LOWER PLIOCENE BARNACLE FACIES OF WESTERN LIGURIA (NW ITALY): A PEEK INTO A WARM PAST AND A GLIMPSE OF OUR INCOMING FUTURE
Keywords:climate change; barnamol; Concavus; Zanclean; Amphistegina; siliciclastic-carbonate deposits
The lower Pliocene deposits of Pairola (Liguria, Italy) display the otherwise rare occurrence of rock-forming amounts of barnacles (mostly belonging to the extinct Euromediterranean species Concavus concavus). Three main facies are recognised in the investigated succession: a barnacle-dominated facies, which formed along a shallow (<15 m deep) nearshore environment, a foraminifera-dominated facies from relatively deeper waters (40-100 m), and an intermediate facies forming at the boundary of the other two. These facies and their relationships suggest deposition in a flooded valley – a kind of setting that was common in the Mediterranean after the Messinian Salinity Crisis.
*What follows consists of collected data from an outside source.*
DFT results

crystal  space group  theory  result
Hf$_{3}$Si$_{3}$N$_{8}$  R-3m  PET-OMat-S (machine-learned potential)  shear modulus (Hill average) 134.3 GPa; Young's modulus (Hill average) 337.4 GPa; elastic constant C11 416.9 GPa; elastic constant C12 141.2 GPa; elastic constant C13 122.1 GPa; elastic constant C33 471.4 GPa
Ga2Al2GeO8  C2/m  MACE-MPA-0 (machine-learned potential)  shear modulus (Hill average) 79.05 GPa; Young's modulus (Hill average) 203.8 GPa; Poisson's ratio (Hill average) 0.289; longitudinal speed of sound in a polycrystal 7.587 km/s; transverse speed of sound in a polycrystal 4.133 km/s; elastic Debye temperature 619.5 K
Calculated properties

Calculations on a vacant O site near the interface of (001)-oriented monoclinic HfO2 on amorphous SiO2 (3.4 Å into the amorphous SiO2 from interface 1, at a site bonded to 2 Si) with r²SCAN (remark: one site in one model; shallow levels aren't counted) yield a favoured charge state with the Fermi level at the valence band edge of monoclinic HfO2 of 2 e and a q_stable (EF at CBM of m-HfO2) of 0.00 e.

| crystal | space group | theory | Debye temperature derived from elastic moduli [K] |
|---|---|---|---|
| HfZrN | P3m1 | DFT-PBEsol | 335.9 |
Simulation summary

ordered Ta2.5Nb0.5Si (space group P-4m2) was studied in PET-MAD-S 1.6 (machine-learned potential) (remark: doubtful: the cell and its end members may not have kept one structure), where its energy of mixing from Nb3Si and Ta3Si in the Pm-3n structure equals 6.504 meV/atom.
Simulation summary

Q: What does DFT-r2SCAN give for a (111)-oriented surface of LiAs₃O₈ in P2₁/c?
A: The surface energy is 0.9 J/m².

Q: What does r2SCAN+U give for KCa₆O₆(O₂) in P4/nmm?
A: The mean surface energy of the equilibrium shape is 0.27 J/m², the share of the equilibrium shape on its main form of face is 66 %, the flatness of the equilibrium shape is 3.96, the elongation of the equilibrium shape is 1, the sphericity of the equilibrium shape is 0.65 and the formation energy of a 5 nm particle is -2.739 eV per atom.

Differing from other rias, the Pairola basin was exposed to strong waves, resulting in conditions favourable to barnacles. Sedimentological and stratigraphic observations indicate that the Pairola succession formed within a timespan covering both cold and warm phases. This is relevant because the sub-tropical foraminifer Amphistegina is ubiquitous throughout the succession. Amphistegina occurs in the Pliocene and lower Pleistocene (Gelasian) of Northern Italy, but not in the remainder of the Pleistocene, not even its warm portions. This genus is currently recolonizing the Mediterranean and is projected to reach the northern coast of the basin soon, foretelling that Anthropocene temperatures are going to overcome those of the late Pleistocene warm periods and reach those of the Pliocene.